Passage provided below:
What I’ve learned, and what I believe, is in the end, it all comes down to love. As corny and cheesy as that sounds (Ima be really honest, I might get really cheesy and corny on you sometimes), it’s the truth. Everything comes down to love.

I should also warn you: you will see my body a lot and maybe my ass, and shirtless pics, because I’m proud of who I am, and of what I’ve achieved, and I think more people in their 50’s, and 70’s and 20’s should feel proud of who they are, regardless of their age or their body type, regardless of all the shit we have been taught to believe.

So I’m gonna talk about being Positive, and about love, and a lot about sex, and I’m gonna talk a lot about me and what I believe, and I’m gonna get all cheesy and corny as fuck.

And maybe I’m going to talk about Magic. Because Jon Nelson believed in magic, and he’s teaching me to believe in it too.

I’d also love to hear from you. You can contact me through this site (see contact), or find me on instagram at leavelljeff or facebook, or email me at jeffleavell@gmail.com. Leave comments. Tell me what you like or don’t like.

And keep coming back. I’m gonna be doing this blog thing weekly (or maybe more…I have A LOT to say). It’s still a big work in progress, but I promise, there will be progress.

Because this is the way I get to choose to be political. To fight back, in my own way, with the tools I have.

So lets go be Queer and fuck and love and dance and make out, and show our asses, and tell anyone who tells us we can’t, that we aren’t deserving or good enough, to fuck off.

Because we get to be whatever we want. And no one gets to tell us we can’t.

Fuck ‘em if they try.

THE STORY OF US PART FOUR

The Story of Us

THE STORY OF US PART FOUR

It is important to explain that Alex had been gone for six months. He came home, in October, from Season One of Znation. Our focus was supposed to be on our wedding. That was supposed to be the only thing we thought about.

We decided that I would fly to Spokane and meet Alex and we would drive North to Vancouver and then slowly, over three weeks, back down to LA. It was a strange period in my life. It was almost a year ago that I had found out I was HIV positive. Alex had been gone for six months. I would be getting married. Life was changing in strange and mysterious ways. Just three years ago I was still a drug addict. October is a heavy month for me. It is the month I got sober and the month I found out my status.

In a strange way I like to link these things to Rosh ha Shanna and Yom Kippur. I am not religious and I certainly don’t believe in the kind of God described by Judaism, but there is something healing in the idea of a new year and redemption, forgiveness.

I once asked a Rabbi why the Jews blow the shofar at Rosh ha Shanna. He told me the Jews have a contract with God, and every year, for Rosh ha Shanna, we renew that contract. That each year mankind’s fate hangs in a sort of existential balance. Will this be the year God finally gives up on us? Or will he find something beautiful, something worthwhile in man, and be our King for one more year?
End of Passage provided.
## Exercise requirements
According to the blog text provided, in which city did the narrator plan to meet Alex before the two of them drove north to Vancouver?
Material provided below:
Simulation summary

MgMnSe₂ (001) (space group P4̄m2, tetragonal) (half a layer of Mn termination above Se, from the bulk band edges) was studied in r2SCAN+rVV10, where its E_vac − E_CBM equals 2.95 eV.

Within r²SCAN, AgCuCdSiS₄ (001) (space group I4̄, tetragonal) (Ag (out of AgCu) termination above 2 S, from the bulk band edges) is found to have an E_vac − E_CBM of 3.63 eV.

Within HSE06, Sb₆O₇(SO₄)₂ (010) (space group Ccc2, orthorhombic) (O termination above Sb, from the bulk band edges) is found to have an E_vac − E_CBM of 2.72 eV.

NaErSe₂ (101̄4) (space group R3̄m, rhombohedral) (Se termination above NaEr, from the bulk band edges) was studied in r²SCAN (remark: 4f levels left out), where its E_vac − E_CBM equals 2.94 eV.

Ba₃ZnTiWO₉ (101̄0) (space group P6₃mc, hexagonal) (half a layer of Ba₂Zn₂ termination above O, from the bulk band edges) was studied in r²SCAN, where its E_vac − E_CBM equals 1.45 eV.

Within HSE06, Zn₃Mo₂O₉ (100) (space group P2₁/m, monoclinic) (O termination above Mo, from the bulk band edges) is found to have an E_vac − E_CBM of 4.20 eV.

AuSnF₆ (010) (space group P1̄, triclinic) (F termination above F and F, from the bulk band edges) was studied in r2SCAN+rVV10, where its E_vac − E_CBM equals 7.05 eV.

Sr₂RhSbO₆ (010) (space group P2₁/c, monoclinic) (2 O termination above Sr, from the bulk band edges) was studied in HSE06, where its E_vac − E_CBM equals 4.12 eV.

Sr₂GaAsSe₅ (010) (space group Cmc2₁, orthorhombic) (half a layer of Se termination above Se, from the bulk band edges) was studied in HSE06, where its E_vac − E_CBM equals 4.28 eV.

Within HSE06, the (01-12) surface of ilmenite NiTiO3 (space group R-3) (ending in O over O and NiTi, from the bulk band edges) is found to have an E_vac − E_CBM of 2.97 eV.

defect chalcopyrite ZnAl₂Se₄ (110) (half a layer of AlSe₂ termination above ZnAlSe₂, from the bulk band edges) was studied in HSE06, where its E_vac − E_CBM equals 3.97 eV.

Within HSE06, VSbO₄ (100) (space group I4₁md, tetragonal) (O termination above VSbO₂, from the bulk band edges) is found to have an E_vac − E_CBM of 4.86 eV.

| formula | symmetry | theory | shear modulus (Hill average) [GPa] | Young's modulus (Hill average) [GPa] | elastic constant C11 [GPa] | elastic constant C12 [GPa] | elastic constant C13 [GPa] | elastic constant C33 [GPa] |
|---|---|---|---|---|---|---|---|---|
| EuGaPb | P63/mmc | SevenNet-0 (machine-learned potential) | 10.94 | 30.01 | 54.41 | 38.27 | 32.76 | 42.35 |
| Fe2PdRu9 | P4/mmm | PET-OMat-S (machine-learned potential) | 157.0 | 384.8 | 379.5 | 162.8 | 161.7 | 373.6 |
Simulation summary

crystal, symmetry, functional, result
Mg2Be3(PO4)3(OH), Ccc2, DFT-r2SCAN, mass per unit volume 2.43 g/cm³; cohesive energy per atom 5.56 eV per atom
orthorhombic Hf1 Ni1, Pnma, DFT-r2SCAN, mass per unit volume 12.32 g/cm³; energy above the lowest-energy combination of other phases 8 meV per atom; cohesive energy per atom 6.00 eV per atom; DOS(EF) 0.75 per eV per atom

- Ti$_7$TaC$_8$ in No. 225: a learned potential, at 300 K with vibrations, on a structure that the potential relaxed and DFT didn't vibrationally corrected equilibrium volume at 300 K (machine learning interatomic potential) 10.24 A^3/atom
Simulation summary

Ti-substituted Pca2₁ ZrO2, 6.25% of cation sites, Zr30Ti2O64 SQS (one configuration), (001) film strained biaxially by -3%, collective polarization reversal with role reversal of polar and spacer layers
functional: r²SCAN+rVV10
remark: not checked against measurements
polarization switching barrier: 51.2 meV per formula unit
ΔE(reversed − initial), same dopant site occupancy: 0.0 meV per formula unit
½ΔP on switching, c-axis component: 65.4 μC cm⁻²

First-principles data

Crystal  Symmetry  Method  Real dielectric function ε1(633 nm)  ε″(633 nm)
hexagonal HfZr2Zn6  P6/mmm  DFT-r2SCAN  -0.42  15
hexagonal PdCu3Ga3  P6_3/m  DFT-r2SCAN  -2.8  18
SrCaSb2As2  Pm  r2SCAN+rVV10  -7.6  14
trigonal SrCaZn2In2  P-3m1  DFT-r2SCAN  -9.0  22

Simulation summary

formula & symmetry & theory & remark & result \\
\hline
SrCaSn$_2$O$_6$ & Pmn2$_1$, no. 31 & r²SCAN & signs depend on the cell's orientation & piezoelectric strain constant d15 -3.1 pC/N; piezoelectric strain constant d24 -0.6 pC/N; piezoelectric strain constant d31 1.0 pC/N; piezoelectric strain constant d32 0.2 pC/N; piezoelectric strain constant d33 -1.6 pC/N \\
Nd$_2$WO$_6$ & P2$_1$2$_1$2$_1$, no. 19 & r²SCAN & signs depend on the cell's orientation & piezoelectric strain constant d14 0.5 pC/N; piezoelectric strain constant d25 11.2 pC/N; piezoelectric strain constant d36 -2.4 pC/N \\
Cd$_3$Te$_2$S & P3m1, no. 156 & r²SCAN+rVV10 and r²SCAN & signs depend on the cell's orientation & piezoelectric strain constant d15 4.5 pC/N; piezoelectric strain constant d22 1.9 pC/N; piezoelectric strain constant d31 1.6 pC/N; piezoelectric strain constant d33 -4.6 pC/N \\
Ag2MnSnS4 & I-4 & r²SCAN and HSE06 & signs depend on the cell's orientation & piezoelectric strain constant d14 18.1 pC/N; piezoelectric strain constant d15 -1.2 pC/N; piezoelectric strain constant d31 -0.1 pC/N; piezoelectric strain constant d36 9.5 pC/N \\
FeSi$_4$As$_4$ & P1, no. 1 & r²SCAN & signs depend on the cell's orientation & piezoelectric strain constant d31 0.0 pC/N; piezoelectric strain constant d32 -0.3 pC/N; piezoelectric strain constant d33 0.6 pC/N; piezoelectric strain constant d34 1.7 pC/N; piezoelectric strain constant d35 -1.6 pC/N; piezoelectric strain constant d36 0.6 pC/N \\
Gd$_3$Y$_{13}$O$_{24}$ & C2, no. 5 & r²SCAN and HSE06 & signs depend on the cell's orientation & piezoelectric strain constant d34 -0.1 pC/N; piezoelectric strain constant d36 0.0 pC/N \\
Cu$_3$Fe$_4$V$_6$O$_{24}$ & P1, no. 1 & r²SCAN+U and HSE06 & signs depend on the cell's orientation & piezoelectric strain constant d21 -0.4 pC/N; piezoelectric strain constant d22 0.2 pC/N; piezoelectric strain constant d23 0.6 pC/N; piezoelectric strain constant d24 2.3 pC/N; piezoelectric strain constant d25 -1.1 pC/N; piezoelectric strain constant d26 -1.1 pC/N \\
ordered Hf$_{0.5}$Ti$_{0.5}$O$_2$ & P1, no. 1 & r²SCAN & signs depend on the cell's orientation & piezoelectric strain constant d21 -2.2 pC/N; piezoelectric strain constant d22 5.8 pC/N; piezoelectric strain constant d23 1.7 pC/N; piezoelectric strain constant d24 0.8 pC/N; piezoelectric strain constant d25 1.4 pC/N; piezoelectric strain constant d26 -1.6 pC/N \\
Ho$_3$GaS$_6$ & Cmc2$_1$, no. 36 & r²SCAN & signs depend on the cell's orientation & piezoelectric strain constant d15 2.5 pC/N; piezoelectric strain constant d24 -0.6 pC/N; piezoelectric strain constant d31 -0.6 pC/N; piezoelectric strain constant d32 -1.9 pC/N; piezoelectric strain constant d33 1.5 pC/N \\
Mg$_2$(AsO$_4$)F & Cc, no. 9 & r²SCAN & signs depend on the cell's orientation & piezoelectric strain constant d31 -2.2 pC/N; piezoelectric strain constant d32 -0.2 pC/N; piezoelectric strain constant d33 0.9 pC/N; piezoelectric strain constant d35 2.2 pC/N \\
Nb$_2$P$_4$O$_{15}$ & P2$_1$, no. 4 & r²SCAN & signs depend on the cell's orientation & piezoelectric strain constant d14 0.4 pC/N; piezoelectric strain constant d16 -0.2 pC/N; piezoelectric strain constant d21 -0.2 pC/N; piezoelectric strain constant d22 1.6 pC/N; piezoelectric strain constant d23 -0.1 pC/N; piezoelectric strain constant d25 -0.2 pC/N \\
CuCr$_4$TiSe$_8$ & F$\bar{4}$3m, no. 216 & r²SCAN+U and HSE06 & signs depend on the cell's orientation & piezoelectric strain constant d14 7.8 pC/N \\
Task: estimate the MACE-MPA-0 (machine-learned potential) result for neutral Ga_As (next to 1 Al and 3 Ga) in CuPt-ordered AlGaAs₂ (64-atom host supercell, chemical potentials taken from the elemental phases).
Answer: formation energy 1.55 eV

Task: estimate the PBE+D3(BJ) result for neutral V_Sb (next to 3 Se and 3 Te) in BiSbSeTe₂ in Cm (30-atom host supercell, chemical potentials taken from the elemental phases).
Answer: formation energy 1.91 eV

Q: What does PET-MAD-S 1.6 (machine-learned potential) give for neutral V_Sr in Au₅Sr in P6/mmm (54-atom supercell, Au-rich conditions)?
A: The formation energy is 0.57 eV.

Q: What does PBEsol give for neutral V_S in In₂SiS in R3m (28-atom host supercell, chemical potentials taken from the elemental phases) (remark: doubtful: it includes the strain energy of another functional's geometry)?
A: The formation energy is 1.72 eV.

Task: estimate the MACE-MPA-0 (machine-learned potential) result for neutral Ga_Cd in spinel Ga₂CdO₄ in Fd-3m (28-atom host supercell, chemical potentials taken from the elemental phases).
Answer: formation energy -1.20 eV

Q: What does PBEsol give for a neutral Si interstitial in Pt2Si in I4/mmm (24-atom cell, Si-rich)?
A: The formation energy is 2.14 eV.

Q: What does LDA give for a neutral Se vacancy (site 2 of 3) in Ge8S2Se3Te3 in Pm (32-atom cell, from the pure elements) (remark: doubtful: it includes the strain energy of another functional's geometry)?
A: The formation energy is 2.50 eV.

Task: estimate the PBEsol result for neutral Agᵢ in Ag₃Li₃Cl₅Br in P3m1 (36-atom host supercell, chemical potentials taken from the elemental phases).
Answer: formation energy 1.90 eV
1. tetragonal CuCo7 (#123), -1.5% biaxial strain in the (001) plane: DFT-PBE net magnetic moment μ 1.41 μB/atom
2. tetragonal Ag2Li3F5 (#139), at 1.5 GPa: DFT-PBEsol volumetric strain -2.029 %
3. Al3GaP2As2 (Fmm2): DFT-PBE atomic volume 22.2 Å3/atom
4. ScGaO3 (R3c), at 7.5 GPa: DFT-PBE volumetric strain -4.004 %
5. W4SeS7 (R3m), +1% biaxial strain in the (0001) plane: GFN1-xTB (tight binding) atomic volume 17.4 Å3/atom
6. B2 nickel monoaluminide, +3.6% uniaxial strain along [001]: DFT-PBE DOS within ~0.2 eV of E_F 0.434 states/eV per atom, Fermi velocity averaged over the Fermi surface 6.771 10⁵ m/s, uniaxial tensile stress (negative in compression) 3.316 GPa
7. theta-Al2Cu (#140): DFT-r2SCAN (remark: doubtful: it includes the strain energy of another functional's geometry) ΔE_f -0.16 eV/atom [measured: formation enthalpy -40.2 kJ/mol (θ)]
8. L12 Pt3Ag (Pm-3m): DFT-r2SCAN ΔE_f 0.01 eV/atom
9. orthorhombic lithium hydrosulfide (#26): DFT-PBEsol computed min. direct gap 3.314 eV
10. tetragonal thallium monotelluride (#140), +2% biaxial strain in the (100) plane, other dimensions held: DFT-PBEsol (remark: doubtful) DOS within ~0.4 eV of E_F 0.295 states/eV per atom
11. Fe3Co4Ni2Si3 (P-3m1), +2% biaxial strain in the (0001) plane: DFT-PBE strain perpendicular to the (0001) plane -1.548 %
12. orthorhombic ZnAl (#65): DFT (LDA) DOS within ~0.2 eV of E_F 0.355 states/eV per atom, Fermi velocity averaged over the Fermi surface 13.49 10⁵ m/s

First-principles data

RPA@r²SCAN gives rhombohedral Sc₂CI₂ in R3̄m (initialized in the C2/m phase) a total-energy difference E − E_P3̄m1 of -5.02 meV/atom.
RPA@r²SCAN predicts that tetragonal nickel dioxide (NiO₂) in I4₁/amd has a total-energy difference E − E_P3̄m1 of 266.5 meV/atom.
Calculated properties

We ran DFT-PBEsol on the (11-20) surface of MgHgZnS3 [P3m1, no. 156] (7.9 Å film) and found that its ionization potential (IP) is 6.0 eV.
We ran DFT-PBE on the (100) surface of ScTaO4 [I-4m2, no. 119] (3.9 Å film) and found that its ionization potential (IP) is 7.3 eV.
We ran vdW-DF2 on the (010) surface of SnGeS2 [Cm, no. 8] (5.9 Å film) and found that its ionization potential (IP) is 4.9 eV.
When the (100) surface of Zn5S3Se2 [C2, no. 5] (8.6 Å film) is calculated with DFT-PBEsol, the ionization potential (IP) is 5.7 eV.
When a two-dimensional (2D) nanosheet of 2H-WSSe (1 layer) is calculated with PBE+D3(BJ) (remark: doubtful), the ionization potential (IP) is 5.0 eV.
When the (010) surface of CdZn4S4Te [R3m, no. 160] (8.0 Å film) is calculated with DFT-PBE, the ionization potential (IP) is 5.5 eV.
End of Material provided.
## Task answer
Spokane